Selected excerpt —
Content-Aware Ingestion (ArchiveBox · crawl4ai · scholarx)¶

CONCEPT:KG-2.7 — extends the unified Ingestion Engine so that fetching a web page is pluggable and what we do with it depends on the content. Throw a document, a URL, a PDF, or a research-roundup blog at the engine and it ingests, enriches, vectorizes — and for a page that points at research papers it also downloads and ingests those papers automatically.

Why¶

The Ingestion Engine (knowledge_graph/ingestion/engine.py) already turns any ContentType into Document/Chunk/Concept nodes with one enrichment pass and ConceptMatcher cross-linking (KG-2.75). Three gaps remained: web fetching was a bare requests.get (no crawl4ai, no ArchiveBox); a research roundup was ingested as a flat page (its paper links ignored); and the deployed ArchiveBox instance — which perfectly preserves pages — was unused. This change closes all three on top of the existing spine.

Components¶

Unified web-fetch resolver — ingestion/web_fetch.py:resolve_web_fetch(url). One front door, precedence ArchiveBox → crawl4ai → requests+markitdown. ArchiveBox serves the preserved snapshot via the archivebox-api MCP server (archive-on-miss); crawl4ai renders JS; requests is the zero-dep floor. Both the DOCUMENT URL adaptor and the skill-graph pipeline call it.
Research acquisition — ingestion/paper_links.py extracts arXiv/DOI/PDF refs and detects a "roundup" (≥3 distinct scholarly links); ingestion/research_acquisition.py downloads them via scholarx-mcp (sx_storage download_url, direct fallback) into research/papers. The DOCUMENT adaptor, after ingesting a roundup page, downloads + ingests each paper and writes a MENTIONS edge page→paper. Default ON for roundups; force/disable with metadata["extract_papers"].
ArchiveBox source — an archivebox mcp_tool source preset (KG-2.59) lists snapshots; core/source_sync.py:_sync_archivebox ingests each archived URL through the DOCUMENT path (so the body is ArchiveBox-served and roundups still acquire their papers); the LoopController runs it as a default-on background stage when ARCHIVEBOX_URL is set. The skill-graph pipeline gains an archivebox source kind to build a corpus from snapshots under a tag.
Surfaces — graph_ingest actions ingest_url and archivebox_sync (with the generic action-routed REST twin).

Flow¶

flowchart TB
  In["ingest(manifest) — URL / PDF / dir / blog"] --> CT["ContentType.classify"]
  CT --> Doc["_ingest_document (DOCUMENT)"]
  Doc -->|URL| Fetch["resolve_web_fetch(url)\nArchiveBox → crawl4ai → requests"]
  Fetch --> Unit["_ingest_document_file → Document + Chunks + Concept"]
  Unit --> Profile["extract_paper_links / is_research_roundup"]
  Profile -->|roundup| Papers["acquire_papers (scholarx) → research/papers\n→ recursive ingest_batch(PDFs)"]
  Papers --> Match["ConceptMatcher (KG-2.75)\nArticle/ResearchPaper RELATES_TO Concept"]
  Papers --> Link["MENTIONS edges: page → each paper"]
  Unit --> Match
  subgraph Background tick / on demand
    Loop["LoopController.run_one_cycle"] --> ABsync["source_sync: _sync_archivebox\n(delta / pull-all)"]
    ABsync --> In
    SkillGraph["skill_graph_pipeline._acquire_archivebox\n(corpus from archived tag)"] --> ABpreset["archivebox mcp_tool preset"]
  end

Configuration¶

ARCHIVEBOX_URL — presence is the on-signal that prefers ArchiveBox for fetching and enables the background intake stage. The credential lives with the archivebox-api MCP server, not here.

Instructions for the task —
Use the page on content-aware ingestion to answer these short questions.
(a) In what order of precedence does the unified web-fetch resolver try its fetching methods?
(b) How many distinct scholarly links make a page a "roundup"?
(c) Where does the credential for ArchiveBox live, according to the "Configuration" section?

Record extracts —
Surrogate-model predictions

When Fm-3m Cu(111) on Pm-3m TbHg(110) is calculated with estimated r2SCAN+rVV10, the work of interfacial separation is 2.6 J/m2.
We ran estimated r2SCAN+rVV10 on Pt2Si(100)/Ni3N(0001) and found that its work of interfacial separation is 3.8 J/m2.
When Cs2TeBr6(100)/SrO2(001) is calculated with estimated r2SCAN+rVV10, the work of interfacial separation is 0.2 J/m2.
We ran estimated r2SCAN+rVV10 on Pm-3m Ti3AlN(100) on P42/mnm GeO2(100) (remark: this method failed a lab check: work of separation) and found that its work of interfacial separation is 4.2 J/m2.
When Pt5Se4(001)/Cu(111) is calculated with estimated r2SCAN+rVV10, the work of interfacial separation is 1.9 J/m2.
When V3Sn(100)/NbPd3(101) is calculated with estimated r2SCAN+rVV10, the work of interfacial separation is 4.3 J/m2.
We ran estimated r2SCAN+rVV10 on Nb3B4(101)/NbTe2(20-1) and found that its work of interfacial separation is 1.9 J/m2.
When BaAg2(011)/Na(110) is calculated with estimated r2SCAN+rVV10, the work of interfacial separation is 0.6 J/m2.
Estimated by a model fitted to DFT

Hf0.5Zr0.5O2 in hafnia's polar orthorhombic form, with Hf and Zr in alternate (001) planes, complex of a Na atom occupying a Zr site and Ta substituting for Hf
functional: ML-estimated HSE06
remark: shallow levels aren't counted
+2/+1 level relative to the VBM: 0.52 eV

monoclinic ZrO2 (P21/c), Al on Zr's site next to interstitial C
functional: ML-predicted HSE06
remark: shallow levels aren't counted
ε(0/-1) above the valence band maximum: 3.58 eV

theta-Al2O3, first-neighbour pair formed by one Nb atom in place of a host Al atom and the Fe_Al substitutional defect
functional: surrogate HSE06
remark: shallow levels aren't counted
transition level for -1/-2 relative to the VBM: 6.39 eV

baddeleyite-type HfO2, nearest-neighbour configuration of a single Li atom replacing Hf and Fe on the Hf sublattice
functional: surrogate HSE06
remark: shallow levels aren't counted
+2/+1 level relative to the VBM: 0.33 eV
Estimated by a model fitted to DFT

| Crystal | Method | Remark | Ideal work of separation (W_sep) [J m-2] |
|---|---|---|---|
| CoSn(20-21) on a LaZn(110) substrate | ML-predicted r2SCAN+rVV10 | - | 2.4 |
| HfIr3(100) on a Pt3Si(110) substrate | ML-predicted r2SCAN+rVV10 | - | 4.95 |
| I41/amd Mo2N(001) on Pmna PdP2O6(010) | ML-predicted r2SCAN+rVV10 | this method failed a lab check: work of separation | 1.57 |
| LaSb(100) on a Na2Se(110) substrate | ML-predicted r2SCAN+rVV10 | this method failed a lab check: work of separation | 0.75 |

Estimated by a model fitted to DFT

We ran estimated HSE06 on aluminum on the zirconium site next to substitutional lithium on the zirconium sublattice in Hf0.5Zr0.5O2 in hafnia's polar orthorhombic form, with Hf and Zr in alternate (001) planes (remark: shallow levels aren't counted) and found that its -2/-4 level below the conduction band minimum is 3.51 eV.

We ran ML-HSE06 on Si substituting for Sn beside Al at a Sn site in rutile SnO2 in P42/mnm (remark: shallow levels aren't counted) and found that its +2/+1 transition level relative to the CBM (downward) is 2.77 eV.

We ran ML-HSE06 on the 1NN complex of Nb occupying one Hf site with interstitial Li in monoclinic HfO2 (remark: shallow levels aren't counted) and found that its CBM-referenced depth of ε(-1/-2) is 0.03 eV.

We ran surrogate HSE06 on the 1NN complex of an extra Ni atom between lattice sites with La at a site normally held by Al in θ-Al2O3 (remark: shallow levels aren't counted) and found that its transition level below conduction band (+1/0) is 2.89 eV.

When the Ca_La-P_O pair in hexagonal La2O3 is calculated with estimated HSE06 (remark: shallow levels aren't counted), the energy of the +4/+2 transition below the conduction band bottom is 2.95 eV.

We ran estimated HSE06 on the nearest-neighbour pair of the C-on-O substitution and Ba occupying one Zr site in monoclinic ZrO2 (remark: shallow levels aren't counted) and found that its CBM-referenced depth of ε(+6/+4) is 4.61 eV.

When antimony in place of one aluminum atom paired with a tantalum atom occupying an aluminum site in wurtzite AlN is calculated with ML-HSE06 (remark: shallow levels aren't counted), the charge transition level (+2/+1) below the conduction band minimum is 2.28 eV.

We ran ML-estimated HSE06 on the nearest-neighbour configuration of a single Mn interstitial and an extra Li atom between lattice sites in diamond cubic Si in Fd-3m (remark: shallow levels aren't counted) and found that its +2/+1 level below the conduction band minimum is 0.52 eV.

When K on Cu's site next to Sr on Cu's site in cuprite Cu2O is calculated with estimated HSE06 (remark: shallow levels aren't counted), the energy of the +1/-1 transition below the conduction band bottom is 0.14 eV.

When Zn at a Ge site beside C at an O site in quartz-type GeO2 is calculated with ML-estimated HSE06 (remark: shallow levels aren't counted), the +4/+3 level below the conduction band minimum is 4.98 eV.

When a nearest-neighbor pair of a P_Si substitution and substitutional N on the Si sublattice in SiGe, ordered as zinc blende (the real alloy is random) is calculated with ML-predicted HSE06 (remark: shallow levels aren't counted), the depth of the +2/+1 level below the CBM is 1.06 eV.

We ran ML-HSE06 on Ni at a Mg site paired with a P atom occupying an O site in periclase (MgO) (remark: shallow levels aren't counted) and found that its distance of the +3/+1 level below the conduction band is 5.12 eV.

We ran ML-HSE06 on Re on B's site next to Ta on B's site in cubic BN (remark: shallow levels aren't counted) and found that its ε(0/-1) measured down from the conduction band edge is 0.93 eV.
Calculated results with some random noise added

| Formula | Symmetry | System | Method | Result |
|---|---|---|---|---|
| In2O3 | - | mobile interstitial Ge in charge state +2, bixbyite | approximate r2SCAN | long-range migration barrier (in all three dimensions) 1.15 eV |
| CdTe | F-43m | As migration by the interstitial mechanism, zinc-blende, charge +1 | approximate HSE06 | diffusion barrier (in all three dimensions) 0.7 eV |
| Al2O3 | C2/m | interstitial S atoms, q = -2, θ-phase | approximate HSE06 | hopping barrier for long-range diffusion (along [0 1 0]) 1.8 eV |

Machine-learning estimates, not calculations

YAG (Y₃Al₅O₁₂) in Ia3̄d, #230, interstitial Br (Brᵢ) diffusion, garnet, charge state +1 by surrogate DFT (r2SCAN) -> migration barrier 1.13 eV
monoclinic HfO2 in P21/c, In on Hf's site next to Na on Hf's site by ML-predicted hybrid DFT (HSE06) -> binding energy (positive if they attract) (In_Hf(-1) + Na_Hf(-1) → In_Hf–Na_Hf(-2)) 0.29 eV
monoclinic ZrO2 in P21/c, W on Zr's site next to interstitial Na by surrogate hybrid DFT (HSE06) -> binding energy (positive if they attract) (W_Zr(+2) + Na_i(+1) → W_Zr–Na_i(+3)) -0.11 eV
ruthenium (Ru) in P6₃/mmc, #194, vacancy-mediated Hf diffusion on the Ru sublattice, hcp by ML-DFT (r2SCAN) -> migration barrier 2.52 eV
Estimated by a model fitted to DFT

Pnma Nb2C(100) on P63/mmc PtSn(10-11) by ML-r2SCAN+rVV10 → work of interfacial separation 3.44 J/m2
VTc(110)/trigonal GeO₂(101̄0) stack by ML-r2SCAN+rVV10 (remark: this method failed a lab check: work of separation) → work of interfacial separation 3.3 J/m2
Mg(101̄1)/cubic TaN(100) stack by ML-r2SCAN+rVV10 → work of interfacial separation 1.78 J/m2
WC(112̄0)/ZrGe₂(010) stack by ML-r2SCAN+rVV10 → work of interfacial separation 3.59 J/m2
YNi₂(100)/ZrC(100) stack by ML-r2SCAN+rVV10 → work of interfacial separation 2.62 J/m2
Pm-3m YbIn(110) on Fm-3m NaCl(100) by ML-r2SCAN+rVV10 (remark: this method failed a lab check: work of separation) → work of interfacial separation 0.36 J/m2
Sm(0001)/YPt₂(111) stack by ML-r2SCAN+rVV10 → work of interfacial separation 3.34 J/m2
VB₂(101̄2)/cubic ZnS(100) stack by ML-r2SCAN+rVV10 (remark: this method failed a lab check: work of separation) → work of interfacial separation 2.07 J/m2
GdScO₃(110)/LaGaO₃(110) stack by ML-r2SCAN+rVV10 → work of interfacial separation 3.19 J/m2
In(001)/Cs₂P₃(111) stack by ML-r2SCAN+rVV10 (remark: this method failed a lab check: work of separation) → work of interfacial separation 0.4 J/m2
Cd(101̄0)/Nb₃Te₄(101̄0) stack by ML-r2SCAN+rVV10 → work of interfacial separation 1.05 J/m2
Ga₂AsP(001) [zincblende (100)]/LaN(100) stack by ML-r2SCAN+rVV10 → work of interfacial separation 1.82 J/m2
Be(0001)/MgO(110) interface by ML-r2SCAN+rVV10 (remark: this method failed a lab check: a work of adhesion's change between two substrates) → work of separation (WoS) 1.79 J/m2
InSb(110)/ZrSe₂(0001) stack by ML-r2SCAN+rVV10 → work of interfacial separation 0.23 J/m2
Cu₂SnTe₃(121)/Ta₅Si₃(110) stack by ML-r2SCAN+rVV10 → work of interfacial separation 2.75 J/m2
CuPd(110) on N-ended TaN(10−12) (tungsten carbide structure) by ML-r2SCAN+rVV10 (remark: this method has passed no lab check, and failed one on pairs that react) → work of separation (WoS) 2.14 J/m2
Surrogate-model predictions

tetragonal TaMoN (001)/tetragonal dizirconium silicide (211) stack by ML-r2SCAN+rVV10 -> W_sep 2.46 J/m^2
tetragonal tantalum tetratelluride (100)/rhombohedral cadmium chloride (0001) stack by ML-r2SCAN+rVV10 (remark: this method failed a lab check: work of separation) -> W_sep 0.19 J/m^2
rhombohedral CuRhO2 (01-12)/tetragonal KGa3 (112) stack by ML-r2SCAN+rVV10 -> W_sep 1.6 J/m^2
cubic MgPd (100)/tetragonal chromium dioxide (100) stack by ML-r2SCAN+rVV10 -> W_sep 2.93 J/m^2
hexagonal zirconium (0001)/rhombohedral gallium fluoride (0001) stack by ML-r2SCAN+rVV10 (remark: this method failed a lab check: work of separation) -> W_sep 3.03 J/m^2
Pmn21 Cu2CdSiS4(010) on R-3m RbNdS2(0001) by ML-r2SCAN+rVV10 -> W_sep 0.27 J/m^2
hexagonal BaAg5 (11-21)/orthorhombic tantalum monoboride (010) stack by ML-r2SCAN+rVV10 -> W_sep 2.76 J/m^2
tetragonal tin dioxide (100)/triclinic Te3SeO8 (001) stack by ML-r2SCAN+rVV10 -> W_sep 0.43 J/m^2
Fd-3m TiW(100) [bcc (100)] on P63/mmc Zn(0001) by ML-r2SCAN+rVV10 -> W_sep 3 J/m^2
hexagonal PtSb (10-10)/orthorhombic barium zinc fluoride (010) stack by ML-r2SCAN+rVV10 (remark: this method failed a lab check: work of separation) -> W_sep 0.29 J/m^2
Cmcm LaRh(111) on Pm-3m ThRh3(110) by ML-r2SCAN+rVV10 -> W_sep 3.29 J/m^2
tetragonal Ta5Ge3 (101)/orthorhombic BaAg2 (011) stack by ML-r2SCAN+rVV10 -> W_sep 1.78 J/m^2
R-3m SmSI(0001) on F-43m GaAs(111)B by ML-r2SCAN+rVV10 -> W_sep 0.2 J/m^2
trigonal hafnium disulfide (0001)/hexagonal gallium nitride (10-10) stack by ML-r2SCAN+rVV10 -> W_sep 0.45 J/m^2
monoclinic niobium pentoxide (111)/orthorhombic SrCaSn (100) stack by ML-r2SCAN+rVV10 -> W_sep 1.41 J/m^2
tetragonal cobalt(II) fluoride (100)/rhombohedral CuRhO2 (10-14) stack by ML-r2SCAN+rVV10 -> W_sep 1.46 J/m^2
However they are worded, all statements below give machine-learned estimates of the named method's results, not calculations or measurements. Some random noise has been added.

According to ML-predicted r2SCAN+rVV10, the relaxed interfacial work of separation for an overlayer of Co(0001) on Sr-ended SrHfO3(101) with 9.0 atoms/nm² of carbon at the buried interface (remark: this method failed a lab check: a work of adhesion's change between two substrates) equals 1.65 J/m².
What does ML-predicted r²SCAN give for the impurity-modified work of separation of Ni2Si(210) covered first with an amount of chromium equivalent to 1/3 ML and then with Fe(110) (remark: not checked against measurements)? 3.8 J/m².
[ML-predicted r2SCAN+rVV10] The relaxed separation energy per unit area for TaSi2(0001) coated with Al(001), with 4.1e14 sulfur atoms per square centimetre at the boundary (remark: this method has passed no lab check, and failed one on pairs that react) is about 1.74 J/m².
The ML-predicted r²SCAN functional places the work of separation after relaxation for an interface holding 1.2e15 titanium atoms per square centimetre between W(110) and TiN(001) (remark: not checked against measurements) at 3.0 J/m².
In this work, the work of separation for Sn(100) deposited over boron at a coverage of 0.92 ML on LiNbO3(11-20) (remark: not checked against measurements) at the ML-predicted r²SCAN level is 0.6 J/m².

Solved problem —
(a) ArchiveBox first, then crawl4ai, then requests+markitdown.
(b) Three or more.
(c) With the archivebox-api MCP server.